Four of the nine outlets visited last week as part of a Waikato DHB operation sold synthetic cannabinoid products to a volunteer aged under 18.
The four dairy owners and employees face enforcement action after selling the products. A fifth outlet faces enforcement action after a staff member sold tobacco to the underage volunteer.
Waikato District Health Board's Population Health staff visited nine retail premises in Hamilton last week during a controlled purchase operation which was part of Operation Dairy, a combined Police and Population Health initiative to curb the use of synthetic cannabinoid products.
The premises were identified last month, during education visits under Operation Dairy, as continuing to sell synthetic cannabinoid products despite community pressure.
The excuses from the people who sold to the underage volunteer ranged from being "distracted" to "having a bad morning".
One of the outlets was also a Lotto retailer. NZ Lotteries has demanded all its independent retailers stop selling party pills and synthetic cannabis by July 1, or risk losing their Lotto products.

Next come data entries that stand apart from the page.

{"compound": "amorphous SiBCN with 8% H (modelled as Si28B24N54C8H10)", "system": "reaction B-C + NH3 → B-NH2 + H-C of one molecule with one B-C bond, at one 1.62 Å bond picked as typical, with the attacked B bonded to 2 N and 1 C, and the leaving C to 3 B and 1 Si at angles of 104°, 113° and 133° to the bond", "method": "r²SCAN+rVV10", "remark": "not checked against measurements; the glass is a bond-switching model; other bonds change too; this glass's gap and easiest reactions may be those of defects", "pre-reactive complex energy relative to the separated reactants (free molecule and empty glass) [eV]": -0.89}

Simulation summary

Crystal; Space group; Method; Result
ScRuGa; P-62m; WC; N(E) within ~0.2 eV of EF 0.571 states/eV per atom
tetragonal RbAlO2; I-42d, no. 122; GGA-PBEsol; ε(0) 9.6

Computed values

a-In–Ga–Zn–O with cation ratio In:Ga:Zn = 1:4:1, Zn atom (neighbours O at 1.89, 1.94, 2.07 and 2.14 Å; nearest metal Ga at 2.76 Å; 2.69 Å from the defect) at an O vacancy holding two H (charge +1; as two H on metals; the missing O was bonded to 3 Ga and 1 Zn; nearest metals Ga at 1.8 Å, Ga at 2.0 Å, Ga at 2.4 Å, Zn at 2.5 Å and Ga at 3.5 Å); HSE06 on r2SCAN geometries (remark: a learned potential made the glass; the structure isn't a minimum in HSE06; the isotropic part lacks core polarization; this form is never the stable one in HSE06); isotropic HFCC of ⁶⁷Zn -6.0 MHz; smallest-magnitude principal value of the ⁶⁷Zn hyperfine tensor -5.8 MHz; principal ⁶⁷Zn HFCC (middle in magnitude) -6.1 MHz; ⁶⁷Zn hyperfine tensor eigenvalue of greatest magnitude -6.2 MHz
amorphous InGaZnO4 (cooled at 3 K/ps), Zn atom (neighbours O at 1.93, 1.98, 2.09 and 2.17 Å; nearest metal In at 3.07 Å; 3.97 Å from the defect) at an O vacancy (charge +1; the missing O was bonded to 2 In, 1 Ga and 1 Zn; nearest metals Zn at 1.8 Å, In at 2.0 Å, Ga at 2.1 Å, In at 3.1 Å and Ga at 3.6 Å); HSE06 on r2SCAN geometries (remark: not checked against measurements; a learned potential made the glass; it may ionize in a larger cell; the isotropic part lacks core polarization; this form is never the stable one in HSE06); isotropic HFCC of ⁶⁷Zn 24.6 MHz; smallest-magnitude principal value of the ⁶⁷Zn hyperfine tensor 24.0 MHz; principal ⁶⁷Zn HFCC (middle in magnitude) 24.1 MHz; ⁶⁷Zn hyperfine tensor eigenvalue of greatest magnitude 25.6 MHz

Calculations on VTiC in R3m (on the lattice of ZrTiC) with r2SCAN yield an average DOS within approximately ±0.2 eV of the Fermi level of 1.076 states/eV per atom, a Fermi velocity averaged over the Fermi surface of 2.337 10⁵ m/s, a Drude ħω_p (rms average over x, y and z) of 3.748 eV, an unscreened plasma energy in the basal plane of 3.769 eV, an intraband plasma energy for polarisation parallel to the c axis of 3.703 eV and a ρ0λ averaged over transport directions of 9.594 10⁻¹⁶ Ω m².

* trigonal TiSiC2 (P3m1, trigonal), under 6 GPa: TASK computed band-gap energy 1.38 eV
* Zr2InAl (P4/mmm), +0.5% biaxial strain in the (100) plane: HSE06 hybrid DFT D(E) averaged from about 0.2 eV below to about 0.2 eV above EF 0.510 states/eV per atom, Fermi velocity averaged over the Fermi surface 5.197 10⁵ m/s, E_strained − E_unstrained 0.734 meV atom⁻¹, mean in-plane stress (negative in compression) 1.106 GPa
* IrCu2Al4 (Cmmm): vdW-DF3-opt1 atomic volume 14.3 Å3/atom
* rhombohedral Ti2Si5C7 (R3m, rhombohedral): DFT (PBEsol) computed direct gap Eg,dir 1.143 eV
* Pd5Pb (R32): HSE06 hybrid DFT atomic volume 16.1 Å3/atom
* orthorhombic Mo3W2 (Fmmm, orthorhombic): HSE06 hybrid DFT D(E) averaged from about 0.4 eV below to about 0.4 eV above EF 0.407 states/eV per atom
* tetragonal ZnPtAgTa (I-4m2, tetragonal), with the lattice vectors of TaRhPtZn: r2SCAN meta-GGA (remark: without LO-TO splitting) ω_max(Γ) 212 cm⁻¹
* MgZn4SSe4 (R3m), at 3 GPa: DFT-LDA atomic volume 20.9 Å3/atom
* trigonal NiSr2BaSi2O8 (P-3m1, trigonal): PBEsol+U (remark: doubtful) hole effective mass (harmonic mean over directions) 2.216 m_0
* orthorhombic lanthanum scandate, (001)-plane biaxial strain: +1.6%: GW (G0W0@HSE06) computed band-gap energy 6.70 eV [experiment: unstrained LaScO3 (Pnma): band gap = 6.0 eV (onset of optical conductivity)]
* tetragonal Pt4Ir (I4/m, tetragonal), +2% axial strain in the [110] direction: DFT (PBEsol) D(E) averaged from about 0.2 eV below to about 0.2 eV above EF 1.534 states/eV per atom, E_strained − E_unstrained 4.295 meV atom⁻¹, uniaxial stress (+ tensile, − compressive) 4.366 GPa
* hexagonal ZrLaSi3 (P6_3/mmc, hexagonal): DFT (PBEsol) C33 180.2 GPa, C44 65.37 GPa, Poisson's ratio (Voigt–Reuss–Hill average) 0.231, longitudinal wave velocity of the polycrystalline aggregate 6.224 km s⁻¹, shear sound speed (polycrystalline) 3.681 km s⁻¹, Debye temperature ΘD from the average sound velocity 443.5 K
* tetragonal Zn2SeTe (P-4m2, tetragonal), +1.5% axial strain in the [001] direction: PBEsol on HSE06 bands+SOC (remark: doubtful) 300 K electron mobility averaged over x, y and z 796.8 cm2/V·s, electron mobility μe in the loading direction at T = 300 K 840.3 cm2/V·s, mean transverse electron mobility (⊥ to the loading axis, 300 K) 775.0 cm2/V·s, one-third of the trace of the hole mobility tensor at 300 K 158.1 cm2/V·s, hole mobility parallel to the applied stress at 300 K 102.4 cm2/V·s, 300 K mobility of holes averaged over directions perpendicular to the stress 185.9 cm2/V·s
* monoclinic ZnCd3O4 (Pm, monoclinic), [001], [010] shear strain component = +3.6%: PET-OMAD-S (machine-learned potential) lowest zone-center optical phonon frequency (negative if imaginary) 45.47 cm⁻¹
* trigonal K2CsBr3 (P-3m1, trigonal): HSE06 hybrid DFT computed band-gap energy 5.42 eV
* TiNb5 (C2/m): HISS computed band-gap energy 0.00 eV
* monoclinic AuBaO2 (C2/m, monoclinic): r2SCAN meta-GGA average bond length from Au to its 2 closest atoms 2.020 Å
* triclinic Ag2PAsO6 (P-1, triclinic): AM05 conduction-band effective mass 0.40 m_0
* rhombohedral AlCd3ScO6 (R3m, rhombohedral): r2SCAN meta-GGA conduction-band effective mass 0.31 m_0
* tetragonal ZnTi2Zr3 (P4/mmm, tetragonal): HSE06 hybrid DFT bulk elastic modulus 103 GPa
* orthorhombic SnSi2Ge3 (Imm2, orthorhombic): DFT (PBEsol) shear modulus (VRH average) 46.99 GPa, Young's modulus (Voigt–Reuss–Hill average) 115.2 GPa, Poisson's ratio (Voigt–Reuss–Hill average) 0.225, estimated Vickers hardness (empirical correlation) 7.096 GPa, longitudinal wave velocity of the polycrystalline aggregate 5.340 km s⁻¹
* tetragonal CdHg4S5 (I-4m2, tetragonal): MN15-L computed direct gap Eg,dir 0.321 eV
* cubic AlMg3 (Fm-3m, cubic): HSE06 hybrid DFT lowest zone-center optical phonon frequency (negative if imaginary) 163.1 cm⁻¹
* Ge2Si (I41/amd), +2% biaxial strain in the (110) plane: DFT (PBEsol) atomic volume 22.3 Å3/atom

Crystal  Space group  measured  Method  Heat of formation [eV atom⁻¹]
LaAg5  F-43m  -  r2SCAN meta-GGA  -0.19
CoNi15  P4/mmm  -  r2SCAN meta-GGA  0.00
YMg3Ir  P21/m  -  r2SCAN meta-GGA  -0.39
Ca2LuBiO6  P2_1/c  -  r2SCAN meta-GGA  -2.68
Rh5Pt  Amm2  -  r2SCAN meta-GGA  0.05
Sc6Co5Al7  P6_3/mcm  -  r2SCAN meta-GGA  -0.51
Rb2CuHgBr5  Cmc2_1  -  r²SCAN+rVV10  -1.15
NaCeF4  I4_1/amd  NaCeF4 (alloy, P-6): formation enthalpy -2306 kJ/mol (298 K, oxide melt solution calorimetry)  r²SCAN+U  -3.95
Ca2BiF  P4/nmm  -  r2SCAN meta-GGA  -2.20
VO(SO4)·6H2O  P-1  -  r²SCAN+U+rVV10  -1.33
Nb3Ru  Fm-3m  -  r2SCAN meta-GGA  -0.23
LuAsP4  P2_1/m  -  r2SCAN meta-GGA  -0.57
YMn2O6  P-31m  -  r²SCAN+U  -2.31
Ba2Pt6InGa  R-3m  -  r2SCAN meta-GGA  -0.73
Fe2Pd6Sb  Fmmm  -  r2SCAN meta-GGA  -0.23
La2NiPd  P2_1/m  -  r2SCAN meta-GGA  -0.54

First-principles data

K2RhBr2Cl4 in I4/mmm by r²SCAN+rVV10 → magnetisation 0.050 T, spin polarisation at Fermi level -100 %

DFT results

compound; system; method; remark; segregation energy from its most stable site in bulk Rh (negative if bound) [eV]
C interstitial at the asymmetric Σ27 (1 -4 1)/(-11 -4 5) grain boundary in fcc Rh (35.4° misorientation); site at rank 67 of 129 in descending stability according to a machine-learned interatomic potential, solute atoms per area 1.09 nm⁻²; r2SCAN meta-GGA; not checked against measurements; -0.09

We ran r2SCAN+rVV10 on CoI₆Sn₂ (C2/m, #12) and found that its direction-averaged hole mass mh (harmonic mean) is 0.443 m_e and its highest spin moment of any atom is 2.534 Bohr magnetons.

Population Health advisor Nick Young said staff at four of the premises visited followed correct procedure and refused to sell to the 17-year-old volunteer who was briefed to give his correct age when asked. The retailers whose staff complied with the legislation will be notified of their employees' performance.
Reports on the five dairy employees and owners who sold synthetic cannabinoid products - and in one case cigarettes - to the volunteer will be sent to the Ministry of Health in Wellington.
The result for the sellers could range from a warning to a District Court prosecution.
Mr Young was disappointed at the level of non-compliance, especially since the education visits had been carried out within the last month.
He said it might be that retailers, conscious of the impending law changes that could see the products removed from shelves this month, were trying to unload stock without taking care to comply with the age limit restriction.
Hamilton Labour MP Sue Moroney said her party wants The Government to adopt the Psychoactive Substances Bill under urgency.
Peter Dunne's bill would see synthetic cannabis either severely restricted or completely pulled from the shelves when the legislation is passed.
Ms Moroney said the Bill had its second reading last week and that it still had committee stages and a third reading to go.